In varnishd/bin/cache_acceptor.c
setsockopt(sp->fd, SOL_SOCKET, SO_LINGER,
&linger, sizeof linger);
Remove TCP_assert line encapsulating setsockopt().
Update 2010-02-17: This might be a random fluke but Varnish has connection issues when compiled under SunCC, stick to GCC. I have compiled Varnish with GCC 4.3.2 and the build seems to work well. Give r4572 a try, phk commited some solaris aware errno code.
Update 2010-02-16: r4567 seems stable. Errno isn’t thread-safe by default on Solaris like other platforms, you need to define -pthreads for GCC and -mt for SunCC in both the compile and linking flags.
GCC example:
SunCC Example:
Here are the sources on how I pieced it all together: sun docs, stack overflow answer
See what -pthreads define on GCC
#define _REENTRANT 1
snippet from solaris’s /usr/include/errno.h to confirm that errno isn’t thread safe by default.
extern int *___errno();
#define errno (*(___errno()))
#else
extern int errno;
/* ANSI C++ requires that errno be a macro */
#if __cplusplus >= 199711L
#define errno errno
#endif
#endif /* defined(_REENTRANT) || defined(_TS_ERRNO) */
Update 2010-01-28: r4508 seems stable. No patches needed aside from removing an assert(AZ) in cache_acceptor.c on line 163.

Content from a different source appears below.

Computed values

YbHOSe in #11 was studied in MS2, where its volume equals 15.6 Å³ per atom.

CaSiF6 in R-3 (-2% uniaxial strain along [0001]) was studied in PBEsol (remark: doubtful: the pseudopotential, basis or grid may have caused an error), where its volume equals 14.1 Å³ per atom.

Within SevenNet-0+D3(BJ) (machine-learned potential), LuAlO₃ (LuAP) in #160 is found to have a volume of 10.0 Å³ per atom.

Within CHGNet 0.3.0 (machine-learned potential), Al₃GaAs₄ in #160 is found to have a volume of 23.6 Å³ per atom.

Update 2010-01-21: If your using Varnish from trunk past r4445 apply this session cache_waiter_poll patch to avoid stalled connections.
Update 2009-21-12: Still using Varnish in production, the site is working beautifully with the settings below.
Update(new): I think I figured the last remaining piece of the puzzle. Switching Varnish’s default listener to poll fixed the long connection accept wait times.
Update: Monitor charts looked good, but persistent connections kept flaking under production traffic. I was forced to revert back to Squid 2.7. *Sigh* I think Squid might be the only viable option on Solaris when it comes to reverse proxy caching. The information below is useful if you still want to try out Varnish on Solaris.
I have finally wrangled Varnish to work reliably on Solaris without any apparent issues. The recent commit to trunk by phk(creator) fixed the last remaining Solaris issue that I am aware of.
There are three four requirements to get this working reliably on Solaris.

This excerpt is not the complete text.